I’ve been pondering this lately, wondering what it is I’ve done to bring up such helpful children (because whatever it was, I certainly want to repeat it with the other three!) I don’t think it happened due to bible study or prayer and it certainly never happened because of my incredible parenting skills. I think, more than anything, I have the advice of a Godly mother of nine to thank, who once shared with me the idea that children want to please their moms and dads. Children are not burdens or interruptions to our daily lives, and they’re not problems that need to be “fixed.” Instead, if we’ll allow them to be, they can be helpers and partners with us in our day-to-day lives.

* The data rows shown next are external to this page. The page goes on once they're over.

First-principles data

Formula & Space group & Case & Functional & Remark & Result \\
\hline
the Σ5 (310)[001] symmetric tilt grain boundary in CsCl-type RhAl & - & - & DFT (r2SCAN) & - & r_max of interstitial sites (site centre to nearest nucleus) 2.24 Å \\
amorphous SiO2 surface with an OH density of 4.1 nm⁻² & - & reaction MoOF4 → MoOF3* + F* (opening one of the surface's Si-O bonds), simulation cell cross-section 1.45 nm² & rev-vdW-DF2//r2SCAN+rVV10 & r2SCAN+rVV10 missed its lab check on barriers; one patch of a glass that a learned potential made; the slab has a lower form & reaction barrier from the adsorbed state 0.80 eV; transition-state energy relative to the separated reactants -0.06 eV \\
monoclinic HfO2 & P21/c & Sr on Hf's site, net spin 1 μB at charge +1 and 0 μB at charge 0, in a metastable form at charge 0 & HISS + one-dimensional multiphonon theory with HSE06 coupling & the host also self-traps holes; near or past the s-wave limit, so it only shows fast capture; such values missed their lab check badly, and real capture can be far faster & hole trapping cross-section at room temperature, direct multiphonon mechanism, trap charge 0 before capture 4.7e-14 cm² \\
the gas-phase reaction TaEtCl4 → TaCl4 + Et & - & - & a collision-limit estimate on PBE0-D3(BJ) & not checked against measurements & maximum possible log10 k∞ at 200 °C, k∞ in s⁻¹ -3.1; maximum possible log10 k∞ at 300 °C, k∞ in s⁻¹ 0.9; maximum possible log10 k∞ at 400 °C, k∞ in s⁻¹ 3.7 \\
Al atom dissolved interstitially in amorphous Al2SiO5 & - & q = +1 e, Fermi level in mid-gap, arithmetic mean over the global-minimum sites of the cells & PBEsol on r2SCAN geometries & not checked against measurements; a learned potential made the glass & solution energy referenced to bulk Al -0.46 eV; formation energy with μ_Al set to the energy of an isolated Al atom -4.27 eV \\
B2 RuAl & Pm-3m & molybdenum substituting for ruthenium (MoRu) & DFT (PBEsol) & not checked against measurements & Ω_rel 3.7 Å^3; dE_f/dε for biaxial strain in the (001) plane, tension positive -54 meV/%; dE_f/dε (uniaxial stress ∥ [100], tensile ε > 0) -18 meV/% \\
Si2N2O & Cmc2_1 & vacancy–oxygen complex (VN–ON), charge -1, spin 1/2, about C1 symmetry, nucleus: Si with 1 O at 1.68 Å, 2 N at 1.76 to 1.80 Å and 1 Si at 2.36 Å, 2.36 Å from the atom with the most spin & PBEsol on HSE06 geometries & the isotropic part lacks core polarization & Si-29 contact hyperfine constant -149 MHz; ²⁹Si dipolar hyperfine coupling T (A∥ = a_iso + 2T) -15.7 MHz \\
third TS in the Si-Ge bond-breaking reaction between HF2⁻(aq) and the SiGe model cluster SiH2(GeH3)-GeH3 & - & 3 further explicit waters, etchant at 1 mol/L, associative path; at this point: Si-F forms and H transfer & B3LYP-D4/C-PCM & - & Si–Ge_LG distance (LG: leaving group) 4.186 Å; imaginary-mode frequency νi (magnitude) 140 cm^-1; length of the partially formed Si-F bond 2.389 Å; ∠(forming bond, bond to LG) 100 ° \\
Br-covered Co(0001) (1.2 Br atoms per nm² on the terrace) & - & etch step *Co + *Br → CoBr(g) (the Co is an adatom, and takes Br from the terrace), 0.84 nm^2 surface supercell & RPBE//r2SCAN+rVV10 & not checked against measurements; the product is barely a minimum & reaction energy with the adsorbed products as the final state 0.23 eV \\
gaseous WO2(OiPr)2⁺ & - & doublet, cation of: diisopropoxodioxotungsten & ωB97X-D3(BJ) & - & maximum Hirshfeld spin population (α − β) of one monoatomic oxygen ligand on the central tungsten 0.88; Hirshfeld spin population on each isopropoxo ligand 0.00 \\
two-atom system of uncharged Pd and Ir in free space & - & lowest state identified, atoms colliding head-on, vs. initial relative kinetic energy & scalar-relativistic PBE0 & not checked against measurements & minimum interatomic separation R_min in a collision at 300 eV 0.965 Å; minimum interatomic separation R_min in a collision at 1000 eV 0.736 Å; minimum interatomic separation R_min in a collision at 3000 eV 0.542 Å \\
amorphous In-Ga-Zn oxide (In:Ga:Zn = 1:2:1) & - & O atom (bonded to 1 In, 1 Ga and 1 Zn at 1.78 to 2.08 Å), defect-free, quenched sample 1 & DFT (r2SCAN) & such values missed their lab check; a learned potential made the glass & C_Q(¹⁷O) 4.84 MHz; EFG tensor asymmetry 0.53 \\
bare (100) face of TiN & - & (2,4-dimethylpentadienyl)(ethylcyclopentadienyl)ruthenium adsorbed on a full inhibitor layer of pyridine (bound by pyridine → C5H4N* + ½ H2; 4.5 per nm²), less one molecule per cell,, supercell area 1.78 nm², p_gas = 10 Pa & transition-state theory on optB88-vdW//r2SCAN+rVV10 & not checked against measurements; its electronic state is in doubt; with estimated vibrations & log10 θeq of the intact molecule at 250 °C, neglecting reactions -7.5 \\
F-43m phase of InP with Se-for-P substitution at 6.25% of the P positions (doping level 1.2×10²¹ cm⁻³) & - & periodic doping, neutral charge state, lattice vectors held at pristine r2SCAN+rVV10 values, SOC off & LAK on r2SCAN geometries & the same calculation in HSE06 missed its lab check; the sampled k-points may miss some valleys & EF − EV 2.464 eV; blue shift of the absorption edge 0.964 eV; optical (conductivity) effective mass of electrons 0.323 m_e; intraband plasma frequency 2.29 eV \\
organosilicate glass (SiCOH) with CH2 as a quarter of its bridges (modelled as Si32C16O48H32) & - & reaction Si-O + NH3 → Si-NH2 + H-O of one molecule with one Si-O bond, at the bond with the lowest transition state found & r2SCAN+rVV10 & barely checked against measurements; the glass is a bond-switching model; probably about 0.2 eV too low, to judge by coupled cluster on molecules & activation energy Ea from the lowest-energy pre-reaction state at the bond 1.40 eV \\
wurtzite AlN with Gd on 8.33% of the cation sites & - & (0001) film at 0% biaxial strain, one quasi-random Al44Gd4N48 cell, single domain & DFT-LDA & not checked against measurements & C11 346 GPa; C12 143 GPa; C13 120 GPa; C33 321 GPa; C44 101 GPa \\
Ga in place of one Co atom 3.8 Å below the Si-terminated CoSi2(111) surface & - & - & rev-vdW-DF2 & - & height of the gallium atom over the uppermost atoms of the pristine surface -3.64 Å; distance of Ga from the ideal lattice position 0.14 Å; d_min(Ga–Si) 2.49 Å; partial charge on Ga from Bader analysis -0.41 e; largest host-lattice atomic displacement u_max 0.36 Å \\
amorphous InZnO_x (In/Zn = 1/5) & - & O atom (bonded to 1 In and 3 Zn at 1.93 to 2.14 Å), defect-free, melt-quenched sample 2 & HSE06 on r2SCAN geometries & such values missed their lab check; a learned potential made the glass & C_Q(¹⁷O) 1.73 MHz \\
bare Rh(111) & - & surface Rh atom (bonded to 9 Rh, and to N and Zr of the adsorbate; 0.2 Å above the adsorbate-free surface's top heavy atom; one of 3 alike) beside intact adsorbed Zr(NMe2)4, coverage 1.01 per nm² & r2SCAN ΔSCF on r2SCAN+rVV10 geometries & its lab check passed, but had no case like this & binding energy Eb of the rhodium 3d5/2 level with respect to the Fermi energy after calibration to one experimental line 307.18 eV; binding energy offset of the rhodium 3d5/2 photoemission peak from the substrate's own peak -0.04 eV; Rh 3d5/2 CLS in the initial-state approximation, relative to the substrate peak -0.24 eV; ΔBE_final(Rh 3d5/2) vs. substrate peak 0.20 eV \\
VOCl2 + Cl channel of gas-phase VOCl3 dissociation & - & - & PBE0-D3(BJ)//ωB97X-D3(BJ) & not checked against measurements & dissociation energy at 0 K 3.22 eV \\
SrHfO3 in its perovskite form & - & (001)-oriented film under -2% biaxial strain, space group P21/m, pseudocubic axes with a ≤ b, single domain, 0 K, constant strain & r2SCAN+rVV10 with PBEsol's Born charges and ε∞ & not checked against measurements & ΔD/(ε0 ΔE) normal to the film between E = ±1 MV/cm 32.4; P_ind normal to the film (E = 1 MV/cm) 2.78 μC/cm2; out-of-plane energy storage density at 1 MV/cm 1.38 J/cm³ \\
an isolated pair of neutral H and Hf atoms & - & lowest electronic state found, head-on collision, by centre-of-mass energy & scalar-relativistic LDA & not checked against measurements & minimum interatomic separation R_min in a collision at 300 eV 0.3648 Å; minimum interatomic separation R_min in a collision at 1000 eV 0.2211 Å; minimum interatomic separation R_min in a collision at 3000 eV 0.1273 Å \\
N occupying the oxygen site in amorphous 2:1:1 In-Ga-Zn oxide & - & O site with d(O–Ga) = 1.79 Å, d(O–Zn) = 1.93 Å, d(O–In) = 2.08 Å in the defect-free cell & DD-PBE0 & a learned potential made the glass; not checked against measurements, and a related check on crystals missed; one site in one model & Ec − ε(−1/+1) 0.68 eV; ε(−1/+1) − Ev 2.52 eV \\
CHCH2CCCHCHC(ads) → CHCHCCCHCHC(ads) + H(ads) on the Ir(211) surface & - & - & rev-vdW-DF2 & not checked against measurements & ΔE_rxn (species adsorbed separately) -0.32 eV \\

Several months ago, when I sat Bunchkin down to explain to her some ways that she could be more loving and serving, I did so under the premise that this was something she would want to do, if she knew it was important to Mommy. I didn’t have to get theological and tell her that this is “what Jesus would do” and I didn’t have to give her any rules to follow. I simply explained that this was something I wanted her to do, and trusted her desire to help. This experience is helping me to recognize that this is something I need to do more often. How many times do I simply lay down rules for my children, without ever giving them the opportunity to serve on their own? How often do I break up an argument without explaining to them ways in which they can treat each other with more kindness? I’m not saying that rules are bad, or that everything deserves an explanation, but trusting in their desire to please isn’t always my first response in my interactions with my children, and I think it should be.
I’ll leave myself (and you) with that thought for tonight. Tomorrow, I plan to spend some much-needed quality time with my children and prepare for the Sabbath. I hope you all have a blessed weekend and a restful Shabbat!